## The task
Return, word for word, only the lines of the data below that lie between the line with "splitting & 190 \\" and the line with "Li2TlCl5 & I4mm", those two lines included.

## Given records
=== Section Start ===

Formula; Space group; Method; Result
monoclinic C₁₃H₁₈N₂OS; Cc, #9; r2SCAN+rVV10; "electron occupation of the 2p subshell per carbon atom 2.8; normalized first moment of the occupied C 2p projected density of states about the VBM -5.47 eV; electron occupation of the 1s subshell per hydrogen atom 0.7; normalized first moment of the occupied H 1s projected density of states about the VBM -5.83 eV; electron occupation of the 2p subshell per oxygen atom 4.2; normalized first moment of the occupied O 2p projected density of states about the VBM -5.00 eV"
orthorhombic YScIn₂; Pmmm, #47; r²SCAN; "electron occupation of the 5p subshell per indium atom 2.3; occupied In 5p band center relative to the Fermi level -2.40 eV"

=== Section End ===
=== Section Start ===

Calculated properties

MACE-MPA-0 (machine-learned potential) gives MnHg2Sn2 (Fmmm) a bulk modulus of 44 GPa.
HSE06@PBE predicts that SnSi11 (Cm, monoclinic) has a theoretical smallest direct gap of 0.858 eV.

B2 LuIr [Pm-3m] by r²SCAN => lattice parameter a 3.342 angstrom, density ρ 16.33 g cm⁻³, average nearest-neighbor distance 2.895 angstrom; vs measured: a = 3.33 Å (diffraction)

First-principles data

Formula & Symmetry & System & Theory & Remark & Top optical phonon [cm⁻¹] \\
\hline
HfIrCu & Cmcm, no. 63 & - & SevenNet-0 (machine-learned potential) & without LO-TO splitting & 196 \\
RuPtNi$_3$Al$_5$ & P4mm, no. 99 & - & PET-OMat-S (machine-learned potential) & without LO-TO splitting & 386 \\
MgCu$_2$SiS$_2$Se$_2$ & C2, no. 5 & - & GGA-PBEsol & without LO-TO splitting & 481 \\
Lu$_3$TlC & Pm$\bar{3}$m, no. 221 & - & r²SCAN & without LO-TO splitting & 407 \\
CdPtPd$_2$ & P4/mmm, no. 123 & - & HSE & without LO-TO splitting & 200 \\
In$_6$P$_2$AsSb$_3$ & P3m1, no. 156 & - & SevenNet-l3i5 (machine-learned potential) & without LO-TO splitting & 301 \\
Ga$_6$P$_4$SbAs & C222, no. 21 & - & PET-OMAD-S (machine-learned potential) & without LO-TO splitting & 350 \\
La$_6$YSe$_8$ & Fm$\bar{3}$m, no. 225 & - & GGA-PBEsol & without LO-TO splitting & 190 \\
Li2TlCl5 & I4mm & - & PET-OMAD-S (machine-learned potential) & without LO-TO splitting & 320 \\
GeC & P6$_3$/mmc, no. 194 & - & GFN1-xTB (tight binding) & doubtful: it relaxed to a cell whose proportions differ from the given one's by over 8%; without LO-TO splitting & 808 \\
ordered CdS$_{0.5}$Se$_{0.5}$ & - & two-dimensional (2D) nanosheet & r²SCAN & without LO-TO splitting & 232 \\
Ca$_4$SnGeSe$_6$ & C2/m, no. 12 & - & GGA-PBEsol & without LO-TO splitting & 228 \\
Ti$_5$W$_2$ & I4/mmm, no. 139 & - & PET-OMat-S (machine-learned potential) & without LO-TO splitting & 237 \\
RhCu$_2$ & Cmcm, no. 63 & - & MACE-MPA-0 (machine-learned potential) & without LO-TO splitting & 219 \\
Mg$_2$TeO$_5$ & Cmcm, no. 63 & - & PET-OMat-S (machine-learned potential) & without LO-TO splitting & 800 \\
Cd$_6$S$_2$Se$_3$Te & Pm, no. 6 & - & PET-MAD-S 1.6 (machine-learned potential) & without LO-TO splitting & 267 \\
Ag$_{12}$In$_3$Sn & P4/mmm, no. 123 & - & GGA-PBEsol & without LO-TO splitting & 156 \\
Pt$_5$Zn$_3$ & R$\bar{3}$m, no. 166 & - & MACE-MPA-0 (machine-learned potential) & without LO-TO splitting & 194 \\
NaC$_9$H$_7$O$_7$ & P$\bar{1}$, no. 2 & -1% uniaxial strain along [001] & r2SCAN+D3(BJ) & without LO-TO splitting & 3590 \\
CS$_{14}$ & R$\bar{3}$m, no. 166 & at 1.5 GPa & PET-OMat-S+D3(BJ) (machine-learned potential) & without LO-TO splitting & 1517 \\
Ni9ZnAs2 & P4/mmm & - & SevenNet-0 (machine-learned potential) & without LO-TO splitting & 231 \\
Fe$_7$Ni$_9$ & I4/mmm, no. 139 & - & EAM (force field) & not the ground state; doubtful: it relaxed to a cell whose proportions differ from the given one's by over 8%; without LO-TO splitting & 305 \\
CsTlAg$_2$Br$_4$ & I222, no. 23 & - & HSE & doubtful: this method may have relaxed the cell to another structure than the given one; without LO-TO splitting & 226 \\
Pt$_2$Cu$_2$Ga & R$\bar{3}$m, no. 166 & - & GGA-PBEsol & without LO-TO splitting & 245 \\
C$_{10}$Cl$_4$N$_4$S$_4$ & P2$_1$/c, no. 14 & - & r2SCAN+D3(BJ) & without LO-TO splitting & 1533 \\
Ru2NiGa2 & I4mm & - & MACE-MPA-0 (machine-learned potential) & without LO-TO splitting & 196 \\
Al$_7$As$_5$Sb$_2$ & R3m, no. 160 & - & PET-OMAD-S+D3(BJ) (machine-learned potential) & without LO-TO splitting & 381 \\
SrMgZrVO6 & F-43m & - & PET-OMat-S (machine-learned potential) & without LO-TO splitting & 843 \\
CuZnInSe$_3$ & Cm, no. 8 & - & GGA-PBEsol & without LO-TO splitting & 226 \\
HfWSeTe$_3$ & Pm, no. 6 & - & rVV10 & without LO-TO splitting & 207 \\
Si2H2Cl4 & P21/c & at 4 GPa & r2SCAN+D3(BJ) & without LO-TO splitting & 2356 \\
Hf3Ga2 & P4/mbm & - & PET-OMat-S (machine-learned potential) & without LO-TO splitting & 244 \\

=== Section End ===

## Written solution
La$_6$YSe$_8$ & Fm$\bar{3}$m, no. 225 & - & GGA-PBEsol & without LO-TO splitting & 190 \\
Li2TlCl5 & I4mm & - & PET-OMAD-S (machine-learned potential) & without LO-TO splitting & 320 \\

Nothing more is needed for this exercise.